### EXERCISE:
Two lines in the listing below mark the span: one contains "H 0.686 10.927 17.683" and one contains "O 2.24 0.4 8.21". Reproduce both of them and everything between, exactly.
= Beginning of Section =
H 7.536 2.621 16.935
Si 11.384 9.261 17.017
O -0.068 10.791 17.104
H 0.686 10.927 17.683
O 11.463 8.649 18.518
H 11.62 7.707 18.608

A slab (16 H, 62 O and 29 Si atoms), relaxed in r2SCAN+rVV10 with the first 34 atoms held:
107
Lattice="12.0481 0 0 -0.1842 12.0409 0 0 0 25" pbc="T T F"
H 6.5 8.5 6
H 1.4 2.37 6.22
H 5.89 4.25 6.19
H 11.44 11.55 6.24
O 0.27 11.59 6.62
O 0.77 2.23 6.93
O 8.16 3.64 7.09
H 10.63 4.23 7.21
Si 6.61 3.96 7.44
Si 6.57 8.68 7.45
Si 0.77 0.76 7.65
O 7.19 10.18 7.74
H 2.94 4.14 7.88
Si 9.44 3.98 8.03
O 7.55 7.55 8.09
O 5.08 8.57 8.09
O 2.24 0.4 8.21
= End of Section =
= Beginning of Section =
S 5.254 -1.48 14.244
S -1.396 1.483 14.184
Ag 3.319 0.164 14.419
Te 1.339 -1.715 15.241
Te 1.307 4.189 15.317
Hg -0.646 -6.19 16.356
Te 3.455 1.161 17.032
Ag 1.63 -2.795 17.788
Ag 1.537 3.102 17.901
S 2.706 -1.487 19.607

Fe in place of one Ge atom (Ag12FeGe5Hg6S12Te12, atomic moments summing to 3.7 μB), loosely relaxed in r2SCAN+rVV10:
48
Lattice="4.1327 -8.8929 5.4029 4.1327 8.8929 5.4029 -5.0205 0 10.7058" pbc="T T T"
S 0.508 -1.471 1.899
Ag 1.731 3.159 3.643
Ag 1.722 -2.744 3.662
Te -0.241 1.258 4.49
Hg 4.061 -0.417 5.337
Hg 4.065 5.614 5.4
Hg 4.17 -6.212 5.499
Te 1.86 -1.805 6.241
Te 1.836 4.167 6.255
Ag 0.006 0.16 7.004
= End of Section =
= Beginning of Section =
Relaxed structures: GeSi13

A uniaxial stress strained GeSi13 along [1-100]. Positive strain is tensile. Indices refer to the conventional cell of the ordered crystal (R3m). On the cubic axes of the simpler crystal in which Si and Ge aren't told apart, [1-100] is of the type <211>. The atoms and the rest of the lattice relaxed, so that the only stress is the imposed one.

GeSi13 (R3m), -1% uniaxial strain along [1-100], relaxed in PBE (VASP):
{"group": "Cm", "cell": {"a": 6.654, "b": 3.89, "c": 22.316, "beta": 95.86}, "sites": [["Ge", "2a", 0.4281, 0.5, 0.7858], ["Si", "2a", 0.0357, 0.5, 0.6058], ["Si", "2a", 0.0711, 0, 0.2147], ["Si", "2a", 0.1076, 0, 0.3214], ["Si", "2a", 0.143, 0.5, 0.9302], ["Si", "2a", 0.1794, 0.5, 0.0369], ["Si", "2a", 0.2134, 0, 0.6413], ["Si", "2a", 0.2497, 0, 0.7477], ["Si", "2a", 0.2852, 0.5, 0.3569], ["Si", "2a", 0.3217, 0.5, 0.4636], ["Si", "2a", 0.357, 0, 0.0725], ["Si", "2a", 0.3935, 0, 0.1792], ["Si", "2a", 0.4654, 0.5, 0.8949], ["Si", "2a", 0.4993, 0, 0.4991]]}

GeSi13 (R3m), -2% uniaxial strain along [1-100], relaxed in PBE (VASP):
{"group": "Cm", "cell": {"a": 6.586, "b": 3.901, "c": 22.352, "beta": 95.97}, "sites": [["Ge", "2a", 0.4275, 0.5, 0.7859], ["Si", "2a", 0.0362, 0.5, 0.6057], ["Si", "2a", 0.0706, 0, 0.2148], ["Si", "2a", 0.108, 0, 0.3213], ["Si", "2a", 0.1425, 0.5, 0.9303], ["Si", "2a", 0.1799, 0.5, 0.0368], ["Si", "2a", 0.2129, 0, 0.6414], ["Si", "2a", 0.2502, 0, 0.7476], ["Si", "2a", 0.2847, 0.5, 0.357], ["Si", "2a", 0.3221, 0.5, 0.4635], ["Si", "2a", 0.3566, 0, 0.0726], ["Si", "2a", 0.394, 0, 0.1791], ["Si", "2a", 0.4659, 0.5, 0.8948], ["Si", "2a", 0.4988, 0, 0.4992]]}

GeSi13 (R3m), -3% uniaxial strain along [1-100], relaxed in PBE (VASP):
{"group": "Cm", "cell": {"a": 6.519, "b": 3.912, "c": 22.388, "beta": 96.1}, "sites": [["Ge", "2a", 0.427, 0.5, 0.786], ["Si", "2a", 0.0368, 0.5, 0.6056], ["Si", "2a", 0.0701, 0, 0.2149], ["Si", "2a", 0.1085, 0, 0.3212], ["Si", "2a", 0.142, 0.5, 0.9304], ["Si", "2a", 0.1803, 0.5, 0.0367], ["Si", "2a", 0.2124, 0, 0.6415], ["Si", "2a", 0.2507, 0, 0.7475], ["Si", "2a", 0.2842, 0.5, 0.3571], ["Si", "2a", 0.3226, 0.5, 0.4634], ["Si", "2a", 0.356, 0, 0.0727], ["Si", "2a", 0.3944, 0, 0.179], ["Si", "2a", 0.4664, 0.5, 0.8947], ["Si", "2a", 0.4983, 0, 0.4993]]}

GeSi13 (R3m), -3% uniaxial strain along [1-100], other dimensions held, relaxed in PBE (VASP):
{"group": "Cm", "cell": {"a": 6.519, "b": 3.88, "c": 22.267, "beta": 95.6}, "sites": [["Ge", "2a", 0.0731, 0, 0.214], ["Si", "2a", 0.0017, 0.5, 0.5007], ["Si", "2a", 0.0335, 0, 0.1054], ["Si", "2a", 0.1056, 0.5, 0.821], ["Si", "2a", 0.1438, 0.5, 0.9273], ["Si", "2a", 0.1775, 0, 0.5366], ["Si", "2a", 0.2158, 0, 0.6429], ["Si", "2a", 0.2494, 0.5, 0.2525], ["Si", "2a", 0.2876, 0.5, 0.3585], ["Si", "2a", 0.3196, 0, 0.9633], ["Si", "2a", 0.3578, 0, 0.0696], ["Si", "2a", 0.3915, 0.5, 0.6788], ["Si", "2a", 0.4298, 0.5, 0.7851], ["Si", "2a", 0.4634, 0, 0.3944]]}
= End of Section =
### PROBLEM SOLUTION:
H 0.686 10.927 17.683
O 11.463 8.649 18.518
H 11.62 7.707 18.608

A slab (16 H, 62 O and 29 Si atoms), relaxed in r2SCAN+rVV10 with the first 34 atoms held:
107
Lattice="12.0481 0 0 -0.1842 12.0409 0 0 0 25" pbc="T T F"
H 6.5 8.5 6
H 1.4 2.37 6.22
H 5.89 4.25 6.19
H 11.44 11.55 6.24
O 0.27 11.59 6.62
O 0.77 2.23 6.93
O 8.16 3.64 7.09
H 10.63 4.23 7.21
Si 6.61 3.96 7.44
Si 6.57 8.68 7.45
Si 0.77 0.76 7.65
O 7.19 10.18 7.74
H 2.94 4.14 7.88
Si 9.44 3.98 8.03
O 7.55 7.55 8.09
O 5.08 8.57 8.09
O 2.24 0.4 8.21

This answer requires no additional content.